Financial Daily from THE HINDU group of publications
Monday, Feb 18, 2002
Industry & Economy
Government - Taxation
Plans to triple cess on crude post-decontrol
MUMBAI, Feb. 17
THE Union Government proposes to triple the cess on indigenous crude oil to Rs 2,700 per tonne post-April. The move may help the Government recover an additional Rs 5,940 crore every year from crude cess alone.
According to sources, while increasing the cess will help fill up Government coffers, it may nullify the benefits of free market prices to both Oil and Natural Gas Corporation (ONGC) and Oil India Ltd (OIL).
The Government plans to free crude prices after the proposed decontrol. This would mean that indigenous oil companies get a selling price equal to international prices instead of the current 75 per cent import parity. Currently, both ONGC and OIL sell crude at about Rs 5,750 per tonne against Rs 7,660 in the international market.
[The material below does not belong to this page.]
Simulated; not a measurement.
{"formula": "Si3N4", "space_group": "Fd-3m", "property": "relaxed structure and ground state", "method": {"name": "RPBE", "program": "dft", "in_general": "The crystal is relaxed with density functional theory in a plane-wave PAW code, using RPBE, a GGA functional, with spin. DFT starts from a learned potential's guess (PET-MAD or PET-OMat) where that lies near the starting structure, and from the starting structure too where the guess goes far. A few collinear magnetic orders are tried wherever a moment survives, and the relaxation keeps the starting symmetry unless such an order lowers it. All this is at 0 K, for perfectly ordered crystals, without zero-point energy, spin–orbit coupling, a Hubbard U or long-range dispersion forces."}, "values": {"volume_Å3_per_atom": 8.57, "density_g_per_cm3": 3.88, "formation_energy_eV_per_atom": -0.717, "band_gap_eV": 3.36, "least_direct_gap_eV": 3.4, "magnetic_order": "none"}, "structure": {"origin_choice": 2, "cell": {"a": 7.829}, "sites": [["Si", "8a", 0.125, 0.125, 0.125], ["Si", "16d", 0.5, 0.5, 0.5], ["N", "32e", 0.2575, 0.2575, 0.2575]], "relaxed_in": "RPBE", "starting_structure": "a calculated one from the Open Quantum Materials Database", "before_relaxation": {"space_group": "Fd-3m", "origin_choice": 2, "cell": {"a": 7.747}, "sites": [["Si", "8a", 0.125, 0.125, 0.125], ["Si", "16d", 0.5, 0.5, 0.5], ["N", "32e", 0.2574, 0.2574, 0.2574]]}}, "notes_on_the_results": {"notes": ["Relaxed Si₃N₄: space group Fd-3m, 14 atoms in the primitive cell, 8.57 Å³ per atom, 3.88 g/cm³", "Neighbours: Si1 has 4 N at 1.80 Å [SiN₄ tetrahedron]. Si2 has 6 N at 1.90 Å [SiN₆ octahedron, angles 86 to 94°]. N has 4 Si (1 at 1.80 and 3 at 1.90 Å). The shortest Si–Si distance is 2.77 Å.", "Formation energy: −0.717 eV per atom, from Si (space group Fd-3m) and N₂ molecules.", "Magnetism: no moments survive from a start with parallel spins.", "Band gap (RPBE): 3.36 eV, indirect, from a point near k = (0.33, 0.33, 0) to Γ. The least direct gap is 3.40 eV, at Γ. Here k is in the reciprocal axes of the conventional cell."]}, "run_times": {"this_calculation": ["RPBE single point, 2 runs (14 atoms): 3 s (5×5×5 k-mesh, spin-polarised) and 5 s (7×7×7 k-mesh) on 4 vCPUs (AMD EPYC).", "RPBE relaxation (14 atoms, 5×5×5 k-mesh, 5 steps): 10 s on 4 vCPUs (AMD EPYC).", "RPBE single point with band energies, 2 runs (14 atoms, 4×4×4 k-mesh): 4 s (bands at 33 k-points) and 4 s (bands at 11 k-points) on 4 vCPUs (AMD EPYC).", "Together these used 1.7 vCPU-minutes."]}}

Of this, about Rs 900 is deducted as royalty charges and another Rs 900 is paid towards crude cess, resulting in a net price of Rs 3,950 per tonne.
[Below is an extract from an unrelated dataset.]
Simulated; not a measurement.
{"material": "amorphous Hf₀.₇Si₀.₃O₂ on 4H-SiC", "family": "amorphous insulators on GaN and silicon carbide", "design": {"channel": "4H-SiC", "host": "Hf", "guest": "Si", "share": 0.3, "nitrogen": 0}, "what": "one periodic stack of amorphous Hf₀.₇Si₀.₃O₂ and 4H-SiC(0001), with two interfaces", "formula": "Hf23C120H24O78Si130", "method": "Quenched from the melt with the learned potential PET-MAD, and partly relaxed in r²SCAN with the channel's inner planes held. The barriers use this stack's line-up, HSE06 edges for the channel, and dielectric-dependent PBE0 edges for the vibrating glass. The channel is two mirrored halves, whose backs are capped with hydrogen and face each other across a gap.", "check_against_measurements": {"summary": "Barriers for holes were compared with 18 photoemission values from three groups, mostly of simple oxides on GaN. A change of insulator within one group's values was 0.63 eV off, against 1.03 eV for predicting no change, but among the metal oxides alone it was hardly better than predicting no change. Barriers for electrons failed the same check (1.6 eV off, no better than no change), and oxynitrides, the interface's own dipole and the other properties are unchecked.", "properties": {"barrier for holes": {"bar": "missed, with an error in a change of 0.63 eV, where 0.5 was allowed and predicting no change gives 1.03", "least_change_taken_as_resolved": "0.65 eV"}}, "failed": {"barrier for electrons": "an error in a change of 1.63 eV, against a bar of 0.50 and 1.60 for predicting no change"}}, "known_limit": "Against 12 measured cases on GaN and SiC, ten of this method's conduction edges were within about 0.8 eV, as often high as low. MgO's was about 3 eV too low, and that of an oxide of Al and Ti 1.5 eV too high. So a change in the barrier for electrons between insulators was no better than predicting none.", "caveats": ["By our own rule, a cell is partly crystallised if its cations' strongest Bragg peak is over half a perfect crystal's. Glassy ones have 0.15 to 0.4 of it, and some lie between.", "The hybrid's gaps of these glasses can miss those of real films by about 2 eV either way. Silica's is 9.9 eV against a measured 8.9 (Afanas'ev and Stesmans, 2000), and MgO's barriers on GaN are 2.3 eV for holes and 0.1 for electrons, against a measured 1.2 and 2.8 (Supardan and colleagues, 2019)."], "against_photoemission": "This very pair wasn't compared. In the check's HfO₂ on 4H-SiC, the insulator's conduction edge over the channel's valence edge is 0.23 eV above one group's measured value, and the barrier for holes is 0.57 eV above one group's measured value. This design may miss by another amount.", "quench_ps": 13.8, "partly_crystallised": false, "strongest_bragg_peak_of_the_cations": 0.347, "barriers_ev": {"electrons": 1.592, "holes": 2.172}, "r2scan_gap_at_one_k_point_ev": 2.966, "largest_force_left_ev_angstrom": 0.541, "structure_from_learned_potential": {"lattice_angstrom": [[9.228, 5.328, 0.0], [-9.228, 5.328, 0.0], [0.0, 0.0, 46.177]], "sites_fractional": [["Si", 0.9924, 0.505, 0.595], ["Si", 0.1523, 0.8295, 0.5953], ["Si", 0.9967, 0.0046, 0.5932], ["Si", 0.1656, 0.3385, 0.5937], ["Si", 0.3292, 0.6719, 0.594], ["Si", 0.3311, 0.1698, 0.593], ["Si", 0.4978, 0.5053, 0.5949], ["Si", 0.664, 0.8394, 0.5939], ["Si", 0.4959, 0.0046, 0.5924], ["Si", 0.6625, 0.3367, 0.5915], ["Si", 0.8301, 0.6736, 0.5917], ["Si", 0.8287, 0.1707, 0.5929], ["C", 0.1612, 0.6683, 0.5807], ["C", 0.3252, 0.9981, 0.5808], ["C", 0.1651, 0.1704, 0.5803], ["C", 0.3327, 0.506, 0.5804], ["C", 0.4974, 0.8381, 0.5804], ["C", 0.496, 0.3384, 0.5796], ["C", 0.6621, 0.6714, 0.5804], ["C", 0.8298, 0.0034, 0.5795], ["C", 0.6623, 0.1692, 0.5789], ["C", 0.8289, 0.504, 0.5795], ["C", 0.9963, 0.8383, 0.579], ["C", 0.9971, 0.3389, 0.5811], ["Si", 0.1655, 0.6667, 0.5395], ["Si", 0.3312, 0.9989, 0.5393], ["Si", 0.1665, 0.1672, 0.5391], ["Si", 0.3334, 0.501, 0.5393], ["Si", 0.4998, 0.8343, 0.539], ["Si", 0.4991, 0.3346, 0.5388], ["Si", 0.6656, 0.6674, 0.5391], ["Si", 0.8326, 0.0002, 0.5389], ["Si", 0.6659, 0.1667, 0.5384], ["Si", 0.8329, 0.5006, 0.5387], ["Si", 0.9999, 0.8344, 0.5387], ["Si", 0.9998, 0.3349, 0.5395], ["C", 0.1667, 0.5, 0.5254], ["C", 0.3333, 0.8333, 0.5254], ["C", 0.1667, 1.0, 0.5254], ["C", 0.3333, 0.3333, 0.5254], ["C", 0.5, 0.6667, 0.5254], ["C", 0.5, 0.1667, 0.5254], ["C", 0.6667, 0.5, 0.5254], ["C", 0.8333, 0.8333, 0.5254], ["C", 0.6667, 1.0, 0.5254], ["C", 0.8333, 0.3333, 0.5254], ["C", 0.0, 0.6667, 0.5254], ["C", 0.0, 0.1667, 0.5254], ["Si", 0.1667, 0.5, 0.4844], ["Si", 0.3333, 0.8333, 0.4844], ["Si", 0.1667, 1.0, 0.4844], ["Si", 0.3333, 0.3333, 0.4844], ["Si", 0.5, 0.6667, 0.4844], ["Si", 0.5, 0.1667, 0.4844], ["Si", 0.6667, 0.5, 0.4844], ["Si", 0.8333, 0.8333, 0.4844], ["Si", 0.6667, 1.0, 0.4844], ["Si", 0.8333, 0.3333, 0.4844], ["Si", 0.0, 0.6667, 0.4844], ["Si", 0.0, 0.1667, 0.4844], ["C", 0.1667, 0.6667, 0.4708], ["C", 0.3333, 0.0, 0.4708], ["C", 0.1667, 0.1667, 0.4708], ["C", 0.3333, 0.5, 0.4708], ["C", 0.5, 0.8333, 0.4708], ["C", 0.5, 0.3333, 0.4708], ["C", 0.6667, 0.6667, 0.4708], ["C", 0.8333, 0.0, 0.4708], ["C", 0.6667, 0.1667, 0.4708], ["C", 0.8333, 0.5, 0.4708], ["C", 0.0, 0.8333, 0.4708], ["C", 0.0, 0.3333, 0.4708],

Post-decontrol, selling prices of crude will go up by Rs 1,900 per tonne.
At present, the international price is approximately $19 per barrel; this would mean an increase of $3 per barrel for Indian oil companies.
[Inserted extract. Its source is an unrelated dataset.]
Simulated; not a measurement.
{"formula": "HfB2", "space_group": "P6/mmm", "property": "the elastic constants, and the bulk, shear and Young's moduli", "method": {"name": "small strains, starting from the crystal as relaxed in r²SCAN+D4", "program": "our DFT code", "run_in": "r²SCAN+D4", "as_run": ["Our DFT code strained the relaxed crystal, in r²SCAN+D4."], "in_general": "The cell is strained slightly along each independent direction, its atoms are relaxed, and the elastic constants are read from the stresses, in the ground state's own method and magnetic order. The moduli are Hill's means for a dense polycrystal at 0 K. They say how a perfect crystal gives at first, and nothing of when it yields or breaks. Our DFT code, VASP or ABINIT gives the forces and stresses, and our own scripts fit the constants to them. Outside our DFT code they also relax the atoms, and they correct VASP's stress for its cutoff."}, "notes": ["Our DFT code strained the relaxed crystal, in r²SCAN+D4."], "values": {"bulk_modulus_in_GPa": 261, "shear_modulus_in_GPa": 258, "Young's_modulus_in_GPa": 582}, "structure": {"cell": {"a": 3.131, "c": 3.463}, "sites": [["Hf", "1a", 0, 0, 0], ["B", "2d", "1/3", "2/3", 0.5]], "relaxed_in": "r²SCAN+D4", "starting_structure": "a measured one from the Crystallography Open Database"}, "notes_on_the_results": {"notes": ["Elastic constants in GPa (atoms relaxed under strains of about 2%, x along a and y in the plane of a and b): C₁₁ = 631, C₁₂ = 64.5, C₁₃ = 125, C₃₃ = 466, C₄₄ = 276.", "A polycrystal, by Hill's mean: bulk modulus 261 GPa, shear modulus 258 GPa, Young's modulus 582 GPa, Poisson's ratio 0.13.", "A scan of these strained cells with the program dftd4 found no sharp step in D4."]}, "run_times": {"this_calculation": ["Our DFT code, r²SCAN+D4 relaxation in a fixed cell for the elastic constants, 5 runs (3 atoms, 11,109 k-points): from 3 s (1 step) to 78 s (3 steps) on 16 vCPUs, summing to 2.2 min.", "dftd4, D4 dispersion coefficients under strain (3 atoms): 1 s on 4 vCPUs (Intel Xeon).", "Together these used 35 vCPU-minutes."]}}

Compared to this, if the crude cess was to go up to Rs 2,700 per tonne it would wipe out the excess profits accruable to both companies, sources say.
Both ONGC and OIL are said to be against the Government proposal. The companies are also opposing the Government decision to further reduce prices of naphtha supplied to power and fertiliser units.
The Government has proposed that fertiliser and power companies be supplied naphtha at Rs 1,000 and Rs 600 below refinery transfer price.
The recommendations of the Oil Sector Restructuring Group (R-Group), which form the road-map for sector decontrol and crude pricing, include: Pricing of indigenous crude on the basis of average free-on-board price of imported crude, rationalisation of royalty and cess charged on crude and further reduction on kerosene and LPG input for fertiliser units.